Admittedly this last VirtualBox experiment is merely academic as the real installation after upgrading Linux and CAMx will be bare-metal on the Dell T640 and these workarounds for VirtualBox will be irrelevant, but hopefully useful. I guess my final question on this topic is, has anybody ever successfully run MPICH-enabled CAMx on VirtualBox? If the answer is NO then I will end my Linux Mint experiments and start on my Rocky Linux experiments.
Advice and comments appreciated!
Hi flyenz0,
I am running a linux virtual box on my personal PC at home to perform some specific tasks only so I don't have extensive experience/knowledge. Hopefully I can shed some light on your case.
First of all, in my mind, a cluster is a collection of physical machines (in your case is a collection of Dell T640) which are linked by network cables (e.g. Ethernet). I hope I have the correct understanding for your configuration. You have followed some tutorial constructing a virtual cluster, however, you were not able to run the code. Could you try to run the following simple code?
program test
implicit none
include ‘mpif.h’
integer :: mype, ierr, nprocs
call mpi_init (ierr)
call mpi_comm_size (mpi_comm_world, nprocs, ierr)
call mpi_comm_rank (mpi_comm_world, mype, ierr)

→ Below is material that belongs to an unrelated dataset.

Simulation summary

- a-InGaZnO4 (cooling rate 270 K/ps), Ga atom (bonded to 4 O; 3.41 Å from the defect) at an O vacancy (charge 0; the missing O was bonded to 1 In, 1 Ga and 2 Zn; nearest metals Ga at 1.5 Å, Zn at 1.8 Å, In at 2.3 Å, Zn at 2.6 Å and Ga at 3.4 Å): r²SCAN (remark: such values missed their lab check; a learned potential made the glass; the structure isn't a minimum in HSE06; includes a lasting rearrangement of the glass) quadrupole coupling C_Q of ⁷¹Ga 20.7 MHz, field-gradient asymmetry η 0.34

write (6, ‘(a7, 2i5)’) ’ ==d== ', mype, nprocs
! the following line prolongs this program’s execution
if (mype == 0) read (5, *) ierr
call mpi_finalize(ierr)
end program test
If there are n cores on each virtual box and there are m virtual boxes, then run the code with n*m cores. During the execution, on a different virtual box, have the top command typed in and observe whether the program is being executed on that virtual box as well. This whole exercise tries to determine your machine is cable to run a MPI job. Please let me know the outcome and feel free to contact me directly (wong.david-c@epa.gov).
Cheers,
David
Thanks for replying David.
I’m actually running this on a VirtualBox Linux Mint virtual machine on a Windows11 PC. I didn’t encounter these errors running CAMx on our CentOS7 Dell cluster, and I suspect they are either due to my misunderstanding of the correct procedure to run MPICH on VirtualBox, or an inherent limitation of VirtualBox.
I suspect the former, which is why I asked if anybody did it successfully. Then again if it’s the latter then there’d be no point in continuing the experiment.
I am familiar with the type of program you wrote as I did MPI programming as part of my PhD research, but this is different since I’m attempting to run CAMx software on virtual machines and have not found anything online describing anything similar.